Cajetan Bisletti, lit. “Cum novum iuris” (7 aug 1917), AAS 9/1 (1917) 439.


Cajetan Cdl. Bisletti had been a member of the Codification Commission and was in a good position to know how the advent of 1917 Code was going to change canonical education needs. His letter, calling for a balance between the "synthetic" and "analytic" approach to education, and underscoring the primacy of the legal text itself for instruction, bears remembering today, when many of same issues face us in canonical education. Below, emphasis is Cdl. Bisletti's; paragraph numbers and footnotes are mine.


1. Because Our Most Holy lord Pope Benedict XV has ordered that the new Code of canon law will come into effect throughout the whole Latin Church beginning on Pentecost of the next year, 1918, it is obvious that from that day the Code will be the sole authentic source of canon law and will therefore govern both ecclesiastical discipline as well as tribunals and schools. None can fail to see that it is quite necessary, especially for clerics, to come to a solid knowledge of the Code and to have a grasp on it as a whole.

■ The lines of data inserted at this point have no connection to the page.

Computed values

Calculations on La substituting for Ti (14-fold site) in Ti (P6/mmm) (11.1% La) with PBEsol+DMFT yield a largest lasting magnetic moment of any d shell in the paramagnetic regime of 0.232 Bohr magnetons and a highest instantaneous on-site magnetic moment of the d electrons of 1.700 Bohr magnetons.
Calculations on a substitutional manganese impurity at the chromium site in orthorhombic CrPtPdNi (F222) (1 in every 8 substituted) with PBEsol+DMFT yield a largest lasting magnetic moment of any d shell in the paramagnetic regime of 3.734 Bohr magnetons and a highest instantaneous on-site magnetic moment of the d electrons of 3.867 Bohr magnetons.
Calculations on S substituting for O (4-fold site) in perovskite YTiO3 (Pnma) (1 in 24) with PBEsol+DMFT yield a largest lasting magnetic moment of any d shell in the paramagnetic regime of 0.893 Bohr magnetons and a highest instantaneous on-site magnetic moment of the d electrons of 1.363 Bohr magnetons.
Calculations on a substitutional tin impurity at the aluminum site (next to 6 Al, 4 Co and 4 Cu) in tetragonal RuCoCu2Al4 (P4mm) (1 in every 16 substituted) with PBEsol+DMFT yield a largest lasting magnetic moment of any d shell in the paramagnetic regime of 0.245 Bohr magnetons and a highest instantaneous on-site magnetic moment of the d electrons of 1.338 Bohr magnetons.
With PBEsol+DMFT, we obtain for a substitutional osmium impurity at the iron site in tetragonal Mn6FePt (P4/mmm) (1 in every 4 substituted) a largest lasting magnetic moment of any d shell in the paramagnetic regime of 1.981 Bohr magnetons and a highest instantaneous on-site magnetic moment of the d electrons of 2.734 Bohr magnetons.
With PBEsol+DMFT, we obtain for Mg2CrCo3S8 (R-3m) (remark: not the ground state) a largest lasting magnetic moment of any d shell in the paramagnetic regime of 3.087 Bohr magnetons and a highest instantaneous on-site magnetic moment of the d electrons of 3.307 Bohr magnetons.
Calculations on the (010) face of orthorhombic SrRh2B2 (Fddd) (4.7 Å thick) with PBEsol+DMFT yield a largest lasting magnetic moment of any d shell in the paramagnetic regime of 0.038 Bohr magnetons, a highest instantaneous on-site magnetic moment of the d electrons of 1.193 Bohr magnetons and a QP mass enhancement of 1.039.
Calculations on In substituting for Sn in NiCuSn2 (P-3m1) (1 in 18) with PBEsol+DMFT yield a largest lasting magnetic moment of any d shell in the paramagnetic regime of 0.049 Bohr magnetons and a highest instantaneous on-site magnetic moment of the d electrons of 0.947 Bohr magnetons.
With PBEsol+DMFT, we obtain for tetragonal Fe4Pt4Ni (I4/mmm) a largest lasting magnetic moment of any d shell in the paramagnetic regime of 2.457 Bohr magnetons and a highest instantaneous on-site magnetic moment of the d electrons of 2.740 Bohr magnetons.
Calculations on a substitutional iridium impurity at the cobalt site (site 3 of 3) in tetragonal Mn3Co5Ni2 (P4/mmm) (with 20% iridium) with PBEsol+DMFT (remark: not the ground state) yield a largest lasting magnetic moment of any d shell in the paramagnetic regime of 2.970 Bohr magnetons and a highest instantaneous on-site magnetic moment of the d electrons of 3.279 Bohr magnetons.
Calculations on tetragonal Co2ZnSi (P4/mmm) with PBEsol+DMFT yield a largest lasting magnetic moment of any d shell in the paramagnetic regime of 0.163 Bohr magnetons, a highest instantaneous on-site magnetic moment of the d electrons of 1.311 Bohr magnetons and a QP mass enhancement of 1.430.
Calculations on the (10-10) face of hexagonal Fe3In (P63/mmc) (9.3 Å thick) with PBEsol+DMFT yield a largest lasting magnetic moment of any d shell in the paramagnetic regime of 2.393 Bohr magnetons and a highest instantaneous on-site magnetic moment of the d electrons of 2.666 Bohr magnetons.
Calculations on NbRu2Al (Fm-3m) with PBEsol+DMFT yield a largest lasting magnetic moment of any d shell in the paramagnetic regime of 0.087 Bohr magnetons and a highest instantaneous on-site magnetic moment of the d electrons of 1.649 Bohr magnetons.
Calculations on the neutral zirconium vacancy (next to 8 Rh) in tetragonal Zr3RuRh2 (P4/mmm) (cell size N_atoms = 24) with PBEsol+DMFT yield a largest lasting magnetic moment of any d shell in the paramagnetic regime of 0.088 Bohr magnetons and a highest instantaneous on-site magnetic moment of the d electrons of 1.478 Bohr magnetons.
Calculations on a (100) surface slab of iridium monoboride (approximately 8 Å thick, with Co on the outermost Ir sites) with PBEsol+DMFT yield a largest lasting magnetic moment of any d shell in the paramagnetic regime of 0.430 Bohr magnetons, a highest instantaneous on-site magnetic moment of the d electrons of 1.498 Bohr magnetons and a QP mass enhancement of 1.409.
With PBEsol+DMFT, we obtain for tetragonal Ta3Nb4 (I4/mmm) a largest lasting magnetic moment of any d shell in the paramagnetic regime of 0.149 Bohr magnetons, a highest instantaneous on-site magnetic moment of the d electrons of 1.740 Bohr magnetons and a QP mass enhancement of 1.074.
With PBEsol+DMFT, we obtain for a substitutional nickel impurity at the vanadium site (site 1 of 3) in monoclinic pentavanadium octasulfide (C2/m) (1 in every 10 substituted) a largest lasting magnetic moment of any d shell in the paramagnetic regime of 1.757 Bohr magnetons and a highest instantaneous on-site magnetic moment of the d electrons of 2.290 Bohr magnetons.
With PBEsol+DMFT, we obtain for As substituting for Sn in Sn2TiO4 (P42/mbc) (1 in 8) (remark: doubtful: the result may have an error that comes from the set-up or the analysis) a largest lasting magnetic moment of any d shell in the paramagnetic regime of 0.033 Bohr magnetons and a highest instantaneous on-site magnetic moment of the d electrons of 1.090 Bohr magnetons.
Calculations on a substitutional molybdenum impurity at the strontium site (12-fold site) in Ruddlesden–Popper Sr3Ti2O7 (I4/mmm) (with 16.7% molybdenum) with PBEsol+DMFT yield a largest lasting magnetic moment of any d shell in the paramagnetic regime of 1.947 Bohr magnetons and a highest instantaneous on-site magnetic moment of the d electrons of 2.260 Bohr magnetons.
With PBEsol+DMFT, we obtain for Se substituting for Cl (2-fold site) in NbCl3I (C2/m) (1 in 18) a largest lasting magnetic moment of any d shell in the paramagnetic regime of 0.568 Bohr magnetons and a highest instantaneous on-site magnetic moment of the d electrons of 1.645 Bohr magnetons.
Calculations on a neutral sulfur-on-molybdenum antisite (site 1 of 4) in orthorhombic ordered MoS0.5Te1.5 (Pmm2) (cell size N_atoms = 24) with PBEsol+DMFT yield a largest lasting magnetic moment of any d shell in the paramagnetic regime of 0.529 Bohr magnetons and a highest instantaneous on-site magnetic moment of the d electrons of 1.862 Bohr magnetons.
With PBEsol+DMFT, we obtain for Y2Cr3Al (R-3m) a largest lasting magnetic moment of any d shell in the paramagnetic regime of 0.991 Bohr magnetons, a highest instantaneous on-site magnetic moment of the d electrons of 2.333 Bohr magnetons and a QP mass enhancement of 1.686.
Calculations on the (11-20) surface of ScMoO2 (R-3m) (7.6 Å film) with PBEsol+DMFT yield a largest lasting magnetic moment of any d shell in the paramagnetic regime of 0.823 Bohr magnetons, a highest instantaneous on-site magnetic moment of the d electrons of 1.981 Bohr magnetons and a QP mass enhancement of 1.592.
With PBEsol+DMFT, we obtain for a substitutional antimony impurity at the nickel site (site 2 of 2) in rhombohedral CaNi4O8 (R-3m) (1 in every 8 substituted) a largest lasting magnetic moment of any d shell in the paramagnetic regime of 1.809 Bohr magnetons and a highest instantaneous on-site magnetic moment of the d electrons of 1.863 Bohr magnetons.
Calculations on Cd substituting for Ti in Ti2Ag (I4/mmm) (5.56% Cd) with PBEsol+DMFT yield a largest lasting magnetic moment of any d shell in the paramagnetic regime of 0.171 Bohr magnetons and a highest instantaneous on-site magnetic moment of the d electrons of 1.702 Bohr magnetons.
With PBEsol+DMFT, we obtain for the neutral cadmium vacancy in tetragonal TiHg2Cd (P4/mmm) (cell size N_atoms = 32) a largest lasting magnetic moment of any d shell in the paramagnetic regime of 1.122 Bohr magnetons and a highest instantaneous on-site magnetic moment of the d electrons of 2.070 Bohr magnetons.
Calculations on MnFePtNi3 (P4mm) with PBEsol+DMFT yield a largest lasting magnetic moment of any d shell in the paramagnetic regime of 3.360 Bohr magnetons and a highest instantaneous on-site magnetic moment of the d electrons of 3.554 Bohr magnetons.
Calculations on Ga substituting for Ni in a sheet of Sn2NiF6 (1 in 4) with PBEsol+DMFT yield a largest lasting magnetic moment of any d shell in the paramagnetic regime of 1.944 Bohr magnetons and a highest instantaneous on-site magnetic moment of the d electrons of 1.961 Bohr magnetons.
Calculations on a neutral Sc vacancy (next to 4 Co, 6 Sc and 4 Zn) in Sc3CoZn2 (P4/mmm) (24-atom cell) with PBEsol+DMFT yield a largest lasting magnetic moment of any d shell in the paramagnetic regime of 0.303 Bohr magnetons and a highest instantaneous on-site magnetic moment of the d electrons of 1.453 Bohr magnetons.
Calculations on tetragonal RuPtCuAl6 (P4mm) with PBEsol+DMFT yield a largest lasting magnetic moment of any d shell in the paramagnetic regime of 0.078 Bohr magnetons, a highest instantaneous on-site magnetic moment of the d electrons of 1.350 Bohr magnetons and a QP mass enhancement of 1.026.
Calculations on RuAu2O5 (I4mm) with PBEsol+DMFT yield a largest lasting magnetic moment of any d shell in the paramagnetic regime of 0.000 Bohr magnetons, a highest instantaneous on-site magnetic moment of the d electrons of 1.513 Bohr magnetons and a QP mass enhancement of 1.008.
With PBEsol+DMFT, we obtain for the (110) face of cubic RhCoZnSn (F-43m) (4.3 Å thick) a largest lasting magnetic moment of any d shell in the paramagnetic regime of 1.075 Bohr magnetons, a highest instantaneous on-site magnetic moment of the d electrons of 1.597 Bohr magnetons and a QP mass enhancement of 3.191.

2. Therefore this Sacred Congregation, by its office concerned with the right training of students in such an important matter, orders and directs that, in each and every University of studies and School of canon law responsible to this same Sacred Congregation under [1917 CIC] 256 § 1, in lectures up till now duly termed “textual” in which canon law was deeply and copiously read, things be henceforth organized so that a course of teaching is followed whereby students are, as it were, led by the hand through the provisions of the Code, not only synthetically, but also analytically, accurately through each canon, in order to arrive at a knowledge and understanding of the Code; specifically, teachers treating canon law, while scrupulously observing the order of the Code and its title-headings [1], shall move through specific explanations of the individual canons to be interpreted. By the same token, though, before addressing specific juridic institutes, teachers should aptly explain whence [those institutes] arose, and what developments, changes, or modifications occurred in them over time, so that a fuller knowledge of the discipline of law is pursued.

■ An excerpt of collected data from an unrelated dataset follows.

Computed values

Calculations on W3NbC4 (space group Fmm2, orthorhombic) with DFT (LDA) (remark: doubtful: it includes the strain energy of another functional's geometry) yield an energy of mixing from WC and NbC in the P-6m2 structure of 1.873 meV/atom.
Calculations on WNb3C4 (space group Fmm2, orthorhombic) with DFT (LDA) (remark: doubtful: it includes the strain energy of another functional's geometry) yield an energy of mixing from WC and NbC in the P-6m2 structure of 7.118 meV/atom.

DFT results

WC predicts that Fe3Mn in Pm-3m (remark: doubtful) has an electronic DOS in a window of about ±0.4 eV centered on the Fermi energy of 1.554 states/eV per atom.

LDA predicts that B substituting for C (site 1 of 3) in Nb4RuAlC2 in P-3m1 (25% B) (remark: doubtful: the average over energy may be far from the value at the Fermi level itself, and can even change the other way) has an electronic DOS in a window of about ±0.4 eV centered on the Fermi energy of 0.479 states/eV per atom.

rev-vdW-DF2 gives a neutral Fe interstitial in FeI2 in P-3m1 (24-atom cell) an electronic DOS in a window of about ±0.4 eV centered on the Fermi energy of 0.968 states/eV per atom, an electron spin polarization in an energy window around EF of -27.28 %, a net μ_spin per cell of 5.298 μB and a max. atomic spin moment ms of 3.313 μB.

GGA-PBEsol gives Sb substituting for Si (site 3 of 6) in Ti2ZrNbSi8 in Cm (1 in 32) an electronic DOS in a window of about ±0.4 eV centered on the Fermi energy of 0.373 states/eV per atom.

3. No other books besides the Code will be necessary for student use [2]; but if it should please a teacher to use some other books, let this be underscored, that he shall adapt and accommodate his presentation to the order of the Code, and not to that of his book.


4. Given at Rome, from the halls of the Sacred Congregation for Seminaries and Universities of Studies, on the seventh day of August in the year 1917.


Cajetan Cardinal Bisletti, Prefect

L. X S. Joseph Rossino, Substitute



[1] In practice, Cdl. Gasparri’s logical division of the 1917 Code into “Books”, along with his other divisions such as “Articles” and “Parts”, meant that the lectures proposed here around only his “Title” divisions, many of which were borrowed of course from Peñafort’s Decretalium, were not always pedagogically the most useful. Still, the exact relations between Gasparri’s titles and those of Peñafort might yet repay closer study.


[2] Given the matters just indicated as needing lectures in para. [2], it would be impossible to limit a student’s attention to the text of the 1917 Code. In fact, the 1917 Code spawned a great flowering of useful commentaries, historical studies, and so forth. Nevertheless, Cdl. Bisletti’s direction that the actual text of the law serve as the genuine foundation for study, as opposed to relying on commentaries (basically, opinions as to what the law says) is quite sound, and it deserves reiteration today under the 1983 Code.